The CFTC’s order against the only firm to be charged thus far, Barclays, reads in part:
“During the period from at least mid-2005 through the fall of 2007, and sporadically thereafter into 2009, Barclays based its LIBOR submissions for U.S. Dollar (and at limited times other currencies) on the requests of Barclays’ swaps traders, including former Barclays swaps traders, who were attempting to affect the official published LIBOR, in order to benefit Barclays’ derivatives trading positions; those positions included swaps and futures trading positions…These Barclays Euro swaps traders agreed to ask, and did ask, the Barclays submitters for rates that benefited the trading positions of the traders at the other banks…”
This was not just Libor rigging, this was an international banking cartel of insider traders. It makes the Republicans on the Senate Banking and House Financial Services committees, who are trying to restrict the so-called Volcker Rule against proprietary trading look like uninformed sycophants for Wall Street.
Two of America’s largest Wall Street banks are deeply implicated in the rigging, JPMorgan Chase and Citigroup. According to prosecutors in the Canadian Competition Bureau, in an affidavit submitted to the Ontario Superior Court, it “became aware of this matter after one of the Participant Banks in the Alleged Offences (the ‘Cooperating Party’) approached the Bureau pursuant to the Immunity Program.” That unnamed party continues to cooperate with the authorities in Canada.
According to the prosecutors’ affidavit, a trader working for the whistleblowing firm “had communications with two IRD [interest rate derivatives] traders at JPMorgan regarding its Yen Libor submissions. Trader A communicated his trading positions, his desire for a certain movement in Yen Libor and gave instructions for them to get JPMorgan to make Yen Libor submissions consistent with his wishes. Trader A also asked if the IRD traders at JPMorgan required certain Yen Libor submissions to aid their trading positions. The JPMorgan IRD traders acknowledged these requests and said they would act on them. On another occasion one of the JPMorgan IRD traders asked Trader A for a certain Yen Libor submission, which Trader A agreed to help with. Trader A admitted to an IRD Trader at RBS that he colluded with IRD traders at JPMorgan.” The affidavit provides two names of traders at JPMorgan that prosecutors believe were involved in the scam.

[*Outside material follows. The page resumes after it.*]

DFT-r2SCAN run on Cu2Ca3O5 [Immm], T = 300 K finished: cubic forces at classical thermal displacements percent of harmonic = 16, four phonon percent of heat carrying phonons scattering = 11, tunnelling percent of conductivity = 7
DFT-r2SCAN run on La4NS3Cl3 [P63mc] finished: strongest Raman line = 138 cm-1, strongest Raman line percent of area = 13, strongest Raman line efficiency = 160 ×10⁻⁹ per cm per sr, total Raman efficiency = 1200 ×10⁻⁹ per cm per sr, mean electronic permittivity = 5.17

Similar allegations are listed for Citigroup/Citibank but the trader is not named. It does say, however, that he is believed to have previously worked for the whistleblowing bank.
Canadian prosecutors have also made it clear that they are looking at far more than just rigging the Libor index. The affidavit states they are investigating whether the banks “conspired to prevent or lessen, unduly, competition in the purchase, sale, or supply of interest rate derivatives from 2007 to March 11, 2010…”
The other banks being investigated by Canadian authorities are HSBC, Royal Bank of Scotland Group (RBS), Deutsche Bank AG, and two cash brokers, ICAP Plc and RP Martin Holdings Limited. Canadian prosecutors have placed some information under seal with the court, including the name of the cooperating bank. The affidavit calls the allegations an international conspiracy.
The court affidavit is signed by Brian Elliott, a lawyer in the Canadian Competition Bureau. Elliott has a law degree from the University of British Columbia with a Bachelor of Arts Honors degree from the University of Saskatchewan with a major in economics. He also holds a Bachelor of Commerce degree from the University of Saskatchewan with a major in finance, including coursework in derivative securities and international finance. That might explain why the Canadian prosecutors have moved much more rapidly than the U.S. Department of Justice.
According to testimony yesterday by Gary Gensler, Chair of the CFTC, before the Senate Agriculture Committee, the U.S. Department of Justice opened their case in 2010. Gensler said the CFTC opened their case in April 2008. To date, no U.S. firm or employee of any U.S. firm has been charged with regard to Libor.